Don't Miss Out on Novelty: Importance of Novel Features for Deep Anomaly Detection
Sarath Sivaprasad, Mario Fritz
TL;DR
This paper addresses the limitation of deep anomaly detection methods that rely solely on familiarity by introducing a joint model that accounts for both familiar and novel features. It combines a Familiar Feature Based Anomaly Score (FFS) with an Explanation Based Novelty Score (ENS) derived from faithful $\operatorname{B-cos}$ explanations, and adapts novelty computation across anomaly types by selecting different network layers. The approach achieves state-of-the-art performance on eight benchmarks spanning semantic near/far and sensory AD, reducing false negatives by up to 40% and eliminating the need for expensive background models. It also provides interpretable, pixel-level explanations for sensory anomalies, and demonstrates robustness to the choice of outlier modeling. The work advances practical AD by integrating explainability with novelty detection, with implications for broader tasks like novel class discovery and out-of-distribution detection.
Abstract
Anomaly Detection (AD) is a critical task that involves identifying observations that do not conform to a learned model of normality. Prior work in deep AD is predominantly based on a familiarity hypothesis, where familiar features serve as the reference in a pre-trained embedding space. While this strategy has proven highly successful, it turns out that it causes consistent false negatives when anomalies consist of truly novel features that are not well captured by the pre-trained encoding.

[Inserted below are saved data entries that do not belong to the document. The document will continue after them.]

| compound | space group | case | functional | remark | result |
|---|---|---|---|---|---|
| 15R-SiC | R3m, no. 160 | substitutional Mo on the Si site (site 5 of 5), x_Mo = 5% | GGA-PBEsol | doubtful: the cell isn't fully relaxed | total spin moment per cell 1.75 μB; largest local spin magnetic moment μ_spin 0.835 μB |
| Be1 Na1 P1 | P-6m2, no. 187 | (11-20) slab, 20.1 Å thick film | HSE | - | calculated Eg 1.2 eV |
| La1 O3 Y1 | C2/m, no. 12 | - | r²SCAN | - | cell volume per atom 15 A^3/atom |
| Al16 Ga2 Ir3 Rh15 | P1, no. 1 | mid pair | PET-OMat-S (machine-learned potential) | - | pair interaction energy (negative = attractive) -0.035 eV |
| ZnAlSbTe | R3m | - | PET-OMAD-S (machine-learned potential) | - | second-order elastic constant C44 24.12 GPa; ν_VRH 0.269; speed of sound (longitudinal, polycrystalline) 4.133 km/s; polycrystalline transverse sound velocity 2.324 km/s; ΘD (elastic) 251.8 K |
| C5 Ta2 Ti4 | C2/m, no. 12 | (110) slab, 4.4 Å thick film | GGA-PBEsol | - | DOS within ~0.2 eV of EF 0.612 states/eV per atom |
| Br2 O6 Sr1 | Cc, no. 9 | substitutional N on the O site (site 6 of 6), 1 out of 24 | r²SCAN | - | energy of substitution 4.4 eV |
| Ge8 S1 Se1 Sn4 Te10 | Cm, no. 8 | - | DFT-LDA | doubtful: it includes the strain energy of another functional's geometry | mixing enthalpy with respect to P3m1 Ge₄Sn₂SeTe₅ and P3m1 Ge₄Sn₂STe₅ 0.531 meV per atom |
| Fe2 Ga3 Mn1 | Cmmm, no. 65 | substitutional Zn on the Fe site, 1 out of 12 | PBEsol+DMFT | - | largest lasting magnetic moment of any d shell in the paramagnetic regime 2.871 μB; instantaneous d-shell moment (maximum over sites) 3.181 μB |
| In1 La3 Ru1 | R3c, no. 161 | substitutional Mg on the In site, 1 out of 6 | HSEsol | - | DOS within ~0.4 eV of EF 0.601 states/eV per atom |
| Mg3 S5 Se2 Zn4 | R3m, no. 160 | neutral interstitial Mg, 42-atom cell, μi = μi(pure element) | GGA-PBEsol | - | E_f 1.5 eV |
| C1 Si7 Sn2 | R3m, no. 160 | (11-20) slab, 5.8 Å thick film | HSE | - | vacuum work function 4.8 eV |
| Ge2 Se2 Sn1 Te1 | Cmc2₁, no. 36 | (110) slab, 5.7 Å thick film | HSEsol | doubtful: it includes the strain energy of another functional's geometry | specific surface energy 0.1 J m-2 |
| ordered Sc₀.₃₇₅In₀.₃₇₅Ga₀.₂₅N | P2/m, no. 10 | neutral vacant In site (site 2 of 2), supercell size: 32 atoms | N12-SX | - | calculated maximum gap around the Fermi energy 0.854 eV; calculated energy gap between occupied and unoccupied states 0.000 eV; largest local spin magnetic moment μ_spin 0.307 μB |
| B2 Ta2 W1 | - | thin film exposing the (100) face, thickness ≈ 12 Å, indices referred to the ordered cell, Mo substituted for the outermost Ta | HSE12s | - | DOS within ~0.2 eV of EF 0.356 states/eV per atom |
| MnIr5Sn6 | P-31m | middle pair | r²SCAN | - | DOS within ~0.4 eV of EF 0.445 states/eV per atom; spin polarisation near the Fermi level -6.00 %; total spin moment per cell 7.076 μB; largest local spin magnetic moment μ_spin 3.901 μB; pair interaction energy (negative = attractive) -0.250 eV |
| In2 O8 Sn1 Te1 | Cmmm, no. 65 | - | MACE-MPA-0 (machine-learned potential) | - | cell volume per atom 13 A^3/atom |
| Ni4 U1 Zn1 | F-43m, no. 216 | substitutional In on the Zn site, 1 out of 4 | PBEsol+SOC | - | DOS within ~0.4 eV of EF 1.297 states/eV per atom |
| ZrMoCN | P3 | - | AM05 | - | DOS within ~0.4 eV of EF 0.466 states/eV per atom |
| Cl6 Cs1 V1 | F-43m, no. 216 | (110) slab, 14.2 Å thick film | HISS | - | electron affinity 6.0 eV |
| Al2 Ga1 In3 Sb6 | P2, no. 3 | neutral vacant In site (site 2 of 2), 24-atom cell, μi = μi(pure element) | GGA-PBEsol | - | E_f 2.2 eV |
| Cd5 Hg1 S4 Te2 | P1, no. 1 | neutral Hg-on-Te antisite defect (next to 3 Cd and 1 Hg), supercell size: 24 atoms | HSE | - | calculated maximum gap around the Fermi energy 0.778 eV; calculated energy gap between occupied and unoccupied states 0.778 eV |
| BeZn2S3 | Imm2 | (010) surface, 5.5 Å film | DFT-LDA | doubtful: it includes the strain energy of another functional's geometry | specific surface energy 0.7 J m-2 |
| CsAlTe2 | C2 | Sb substituting for Te (4-fold site), 1 in 16 | HSE | doubtful: it includes the strain energy of another functional's geometry | energy of substitution 2.0 eV |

We propose a novel approach to AD using explainability to capture such novel features as unexplained observations in the input space. We achieve strong performance across a wide range of anomaly benchmarks by combining familiarity and novelty in a hybrid approach. Our approach establishes a new state-of-the-art across multiple benchmarks, handling diverse anomaly types while eliminating the need for expensive background models and dense matching. In particular, we show that by taking account of novel features, we reduce false negative anomalies by up to 40% on challenging benchmarks compared to the state-of-the-art. Our method gives visually inspectable explanations for pixel-level anomalies.